On Tuesdays and Thursdays, Preston and I write letters back and forth. We write about life, and laughter, grace and mystery, Gossip Girl and how we stumble through faith. Won’t you join us, and share your stories too? You can read Preston’s last letter to me here.
I can’t lie – today, my morning run sucked. It was humid already at 7:30, I was tired and my feet didn’t want to move. I barely trudged up the hills past my house. I cut the run short at a random street corner where a flock of third graders with thick plastic lunchboxes twittered to each other about summer.
I don’t know why today it was so hard to be thankful for nature, why I had to force myself to name things that are beautiful: lavender growing wild by a mailbox, the splash of a turtle slipping into the pond, the cheerful gossip of the birds. I usually know how to name those things, how to count those one thousand gifts. I usually know how to run with hands outstretched in joy.
I’m glad that it was hard this morning.
Maybe that makes me crazy – after all, who wishes for praise to be more difficult? – and I admit, I don’t really know why I think it’s such a good thing. But as someone who wants to spend her life holding beauty up to others as an offering? I think I have to learn how when the running is uphill and my mood is foul and nothing seems worth praising.
We are called to praise, Preston. All of us. Some of us praise by what we build in words and with two by four planks of wood. Some of us praise by the proofs we discover and the dinner parties we host. Some of us praise by sitting next to the seven year old while they throw up or solve division problems and some of us by prayer in a monastery in rural Kentucky.
It is not optional.
I believe that more now, having run down a street filled with beauty and wanted nothing to do with it. I felt for the first time the real tug of resistance, the tug of, “Oh, come on, it’s just a flower and a mailbox, it’s just birds, it’s just the morning, and who cares, really.” I wanted to say that to God this morning, to laugh that He spends His delight on something as un-spectacular as turtles in a pond.

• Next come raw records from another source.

DFT-LDA predicts that C substituting for N (site 1 of 4) in Mg2GeSiN4 [Pc] (1 in 16) has a ΔE_sub of 4.65 eV.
DFT results

With r2SCAN, we obtain for Lu2NiPt [Amm2, #38] a bulk modulus B0 of 108 GPa.
Calculations on Li2PbBr4 [P4/mmm, #123] with r2SCAN+rVV10 yield a Pb s character of the valence band edge of 30 %.
With PBE, we obtain for LiLa4AuO8 [Cmmm, #65] a cell volume per atom of 15.0 A^3/atom. In the lab, it shows a volume of 14.80 Å³/atom (diffraction).
Calculations on BaPd2Sn2 [P4/nmm, #129] with r2SCAN yield a mass density of 7.95 g/cc, a ΔE vs. competing phases of -26 meV per atom, a cohesive energy of 4.10 eV/atom and a Fermi-level density of states of 0.52 per eV per atom.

Calculated properties

DFT-HSE06 run on sodium indium fluoride Na5InF8 (C2/m) finished: average Na-site bond length (6 nearest neighbors) = 2.489 Å
DFT-HSE06 run on sodium gold chloride Na5AuCl4 (C2/m) finished: average Na-site bond length (6 nearest neighbors) = 2.873 Å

Formula & Symmetry & Functional & Bulk modulus [GPa] \\
\hline
tetragonal cadmium beryllium selenide Cd$_{4}$BeSe$_{5}$ & I$\bar{4}$, #82 & r2SCAN+rVV10 & 58 \\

But what I will miss if I disobey His call to delight! I’m going to miss turtles in a pond and lavender by a mailbox and mismatched stones catching the sun in Italy. I’m going to miss sitting at my kitchen table drinking good coffee, singing praise for the world.
It was good for me to forget how to sing praise for a morning. It was good to resent it, if only to feel more the call to love what He has made. Maybe it is G.K. Chesterton, after all, Preston:
“But perhaps God is strong enough to exult in monotony. It is possible that God says every morning, “Do it again” to the sun.; and every evening, “Do it again” to the moon. It may not be automatic monotony that makes all daisies alike; it may be that God makes every daisy separately, but has never gotten tired of making them. It may be that He has the eternal appetite of infancy; for we have sinned and grown old, and our Father is younger than we.”
Today, may the delight of God in this world overwhelm you with the desire to put words to your praises.